• That being said, there are American companies that have been working on flying wind turbines for quite a while.

      • We have working models. The difference is the Chinese can say “make it happen”, and they do it. In the US they say, “Gimme lots of investment capital and how can I profit massively off of this?” so it goes nowhere quick.

        Maybe we should call them “AI power dirigibles” and people will put some money into it.

  • 19 days

    Helium is a non-renewable substance which there is a global shortage of. I wonder how much it takes to lift that thing 😅

    • 19 days

      Wouldn’t hydrogen be better for lifting something like a wind turbine.

        • No worries, that only happens if there’s a spark, like for instance some static electricity. Shouldn’t be a problem here, surely this thing won’t generate any of that.

          • Wouldn’t this still need to be tethered to the ground? Would that likely have grounding cables?

            • That helps against sparks jumping between the balloon and the ground, but things could still get zappy between the individual components of the balloon.

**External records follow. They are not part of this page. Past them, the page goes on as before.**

c =   3.9653  -0.0027  -8.7951  (Å; length 9.648)
element  fractional position   moment (μB)
Co       0.9115 0.8298 0.4669  +2.57
Co       0.8311 0.1797 0.5296  +2.57
Co       0.0987 0.1967 0.7680  +2.59
Co       0.3469 0.1772 0.5292  +2.58
Cu       0.6355 0.7738 0.2252  +0.70
Cu       0.3961 0.7935 0.4572  +0.72
Cu       0.1385 0.7753 0.2261  +0.70
Cu       0.6148 0.2302 0.7739  +0.70

Collinear spin orders in r²SCAN+U, polymorph S14: the lowest 14 of 38, each against parallel spins in its own supercell (rows of the matrix on the primitive cell)
supercell    spins             above parallel (meV a primitive cell)  gap (eV)
100/010/002  uddudduuuudduddu  -337.446                               1.89
100/020/001  uudddduuudduuddu  -337.073                               1.87
100/010/001  uudduddu          -336.559                               1.90
100/010/002  duudduuduudduddu  -335.855                               1.92
100/010/001  udduuddu          -335.639                               1.89
100/011/002  uuddudduuddudduu  -331.983                               1.89
100/011/002  duddduuuddduuudu  -327.262                               1.90
100/010/001  ududddud          -289.485                               1.56
110/020/001  dddudduduuudduuu  -224.486                               1.74
100/010/001  uuuuuudd          -213.420                               1.58
100/011/002  dddududuuuududud  -203.673                               1.23
110/020/001  ddudduddudduuduu  -170.986                               1.36
110/020/001  uduuududdudddudu  -168.028                               1.48
100/010/001  uuduuduu          -166.708                               0.85

The order that is called the lowest from here on, polymorph S14
uddudduuuudduddu in 100/010/002

Heisenberg fit, E = −Σ J s·s′ over pairs of unit spins within 7.0 Å, polymorph S14: 38 orders, rms energy 193.244 meV, rms miss of an order that is left out 8.350 meV
pair   distance (Å)  pairs a cell  J (meV)         error (meV)
Co–Co  2.88–3.08     5             0.265           0.410
Co–Co  3.92–3.92     1             -9.793          1.422
Co–Co  4.19–4.20     1             -9.984          1.332
Co–Co  5.16–5.16     2             -0.444          0.667
Co–Co  6.37–6.44     4             0.171           0.411
Co–Co  6.61–6.63     2             not determined
Co–Co  6.86–6.89     2             not determined
Co–Cu  2.96–3.12     8             1.041           0.305
Co–Cu  4.04–4.08     4             -20.554         0.274
Co–Cu  4.88–5.06     8             -0.017          0.265
Co–Cu  5.08–5.16     6             0.102           0.339
Co–Cu  6.00–6.13     8             0.258           0.197
Co–Cu  6.43–6.62     8             0.130           0.295
Co–Cu  6.67–6.87     5             -0.395          0.275
Co–Cu  6.87–6.87     1             not determined
Cu–Cu  2.97–2.97     2             -0.893          0.648
Cu–Cu  3.20–3.20     1             -2.473          0.919
Cu–Cu  4.04–4.07     2             -33.544         0.577
Cu–Cu  4.75–4.77     2             0.415           0.657
Cu–Cu  5.21–5.21     2             -0.327          0.650
Cu–Cu  6.47–6.67     4             0.234           0.358
Cu–Cu  6.71–6.88     4             -0.160          0.325

Our DFT code, HSE06, polymorph S14, the lowest order, run in supercell 100/010/002
Crystal: 72 atoms, lattice volume = 964.429 Å³
Magnetization: 0.0000 μB (432.0000 up, 432.0000 down)
Absolute magnetization: 31.0245 μB (∫|ρ↑−ρ↓|, with the PAW one-centre terms)
E sigma→0 (E₀):  -246506.993308 eV

Our DFT code, HSE06, polymorph S14, a rival (uudduddu in 100/010/001), run in supercell 100/010/002
Crystal: 72 atoms, lattice volume = 964.429 Å³
Magnetization: 0.0000 μB (432.0000 up, 432.0000 down)
Absolute magnetization: 31.0219 μB (∫|ρ↑−ρ↓|, with the PAW one-centre terms)
E sigma→0 (E₀):  -246506.990615 eV

That rival above the lowest order, polymorph S14. It is the closest among the orders that fit one supercell with the lowest, kept their moments before the hybrid and differ from it in the fitted pairs' alignments. The hybrid's difference is rounded to a hundredth of a meV
functional  meV a primitive cell
r²SCAN+U    0.887
HSE06       1.350
other orders that lie below that rival in r²SCAN+U and weren't run in HSE06: 1, the nearest within 0.372 meV of the lowest

Classical Monte Carlo on the fitted couplings, without anisotropy, polymorph S14. Those that aren't determined keep the damped fit's own values. The order parameter m is the root of the spins' share in their strongest wavevector, and the other columns are the largest cell's. χ is from the net moment's mean square with nothing subtracted, so in a cell with a net moment it grows with the cell
T (K)  m, 512 spins  m, 1152 spins  m, 3840 spins  C (k_B a spin)  χ (μB/T a spin)  net moment / saturation  wavevector
11.5   0.628         0.645          0.640          1.02            0.0287           0.012                    0 0 0
15.2   0.582         0.603          0.610          1.12            0.0212           0.011                    0 0 0
20     0.534         0.564          0.563          1.02            0.0167           0.011                    0 0 0
25     0.503         0.482          0.511          1.15            0.0132           0.011                    0 0 0
33.2   0.403         0.394          0.394          1.11            0.00998          0.011                    0 0 0
44     0.373         0.308          0.215          1.12            0.00881          0.012                    0 0 0.167
54.5   0.351         0.280          0.182          1.05            0.00859          0.013                    0 0 0.167
72.3   0.328         0.244          0.149          0.87            0.0076           0.014                    0 0.1 0.5

Peaks in that Monte Carlo, polymorph S14
spins  peak of m's variance (K)  maximum of smoothed C (K)  its height (k_B a spin)
512    24.73                     15.2                       1.25
1152   29.85                     33.2                       1.26
3840   35.71                     30.9                       1.24
peak of m's variance for 8 sets of couplings drawn from the fit's errors, each cooled through half as many temperatures, 512 spins (K): 24.36, 31.32, 27.38, 16.28, 34.0, 33.66, 20.02, 25.94
their standard deviation (K): 6.36
m at the lowest temperature (2 K), from the smallest cell to the largest: 0.708, 0.710, 0.710
the largest cell's strongest wavevector at the 31 temperatures below the peak: 0 0 0 at 31
its highest m there: 0.710

The lowest order after its own relaxation in r²SCAN+U+D4, polymorph S14. A supercell has its own k-mesh, so this energy doesn't compare with the primitive cell's
state         atoms  volume (Å³ an atom)  space group  E (eV)         gap (eV)  moments (μB)
lowest order  72     13.36                P1           -246818.97048  1.826     O |m| 0.00 to 0.12 Co +2.54,-2.55,-2.55,+2.56,+2.54,+2.56,-2.55,-2.56 Cu |m| 0.00 to 0.69



Our DFT code, the lowest of the runs with spin–orbit coupling, polymorph S14. Fully relativistic potentials give this energy a zero of its own.
r²SCAN+U gives a shell that isn't half full too little orbital moment, in an f shell by several times, so its orbital and total moments here are unreliable
Magnetization: |M| = 0.0007 μB,  M = (+0.0003, +0.0001, +0.0006) μB
E sigma→0 (E₀):  -246724.600849 eV
--- Hubbard shell moments (per corrected site; Tr N in electrons; μ in μ_B) ---
  shell 0 (Co): Tr N=7.2030  μ_S=(+1.9318, +1.9323, -0.0001)  μ_L=(+0.0467, +0.0722, -0.0084)  μ=(+1.9785, +2.0045, -0.0085)
  shell 1 (Co): Tr N=7.2036  μ_S=(-1.9381, -1.9392, +0.0002)  μ_L=(-0.0428, -0.0742, +0.0138)  μ=(-1.9809, -2.0134, +0.0141)
  shell 2 (Co): Tr N=7.2120  μ_S=(-1.9214, -1.9222, +0.0003)  μ_L=(-0.0387, -0.0735, +0.0150)  μ=(-1.9601, -1.9958, +0.0153)
  shell 3 (Co): Tr N=7.2025  μ_S=(+1.9412, +1.9418, -0.0001)  μ_L=(+0.0481, +0.0759, -0.0099)  μ=(+1.9893, +2.0177, -0.0100)
  shell 4 (Cu): Tr N=9.7840  μ_S=(+0.0015, +0.0016, -0.0000)  μ_L=(-0.0001, +0.0002, +0.0000)  μ=(+0.0014, +0.0018, +0.0000)
  (the other shells' lines are left out)

Our DFT code, high-frequency dielectric tensor by linear response in HSE06, polymorph S14, and the hybrid's share of exact exchange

      • Not necessarily. It’s not about the boom factor alone - hydrogen is a small atom, and so under pressure, most commonly used materials are permeable to it. It leaks through every material. It really takes something as solid as steel pipes for hydrogen atoms to not work their way through and escape. So while hydrogen would be cheaper to produce at scale, it’s also constantly leaking out of any container.

        For wind turbines, static electricity and storms would be huge risks as well, so the application of a floating wind turbine would not be ideal.

        • Even with steel pipes you get problems with hydrogen embrittlement because hydrogen diffuses into the steel and can cause it to crack.

        • If you’re producing electricity in it, you can always bring some water up and use some of that electricity to extract hydrogen from the water to make up for any leaks.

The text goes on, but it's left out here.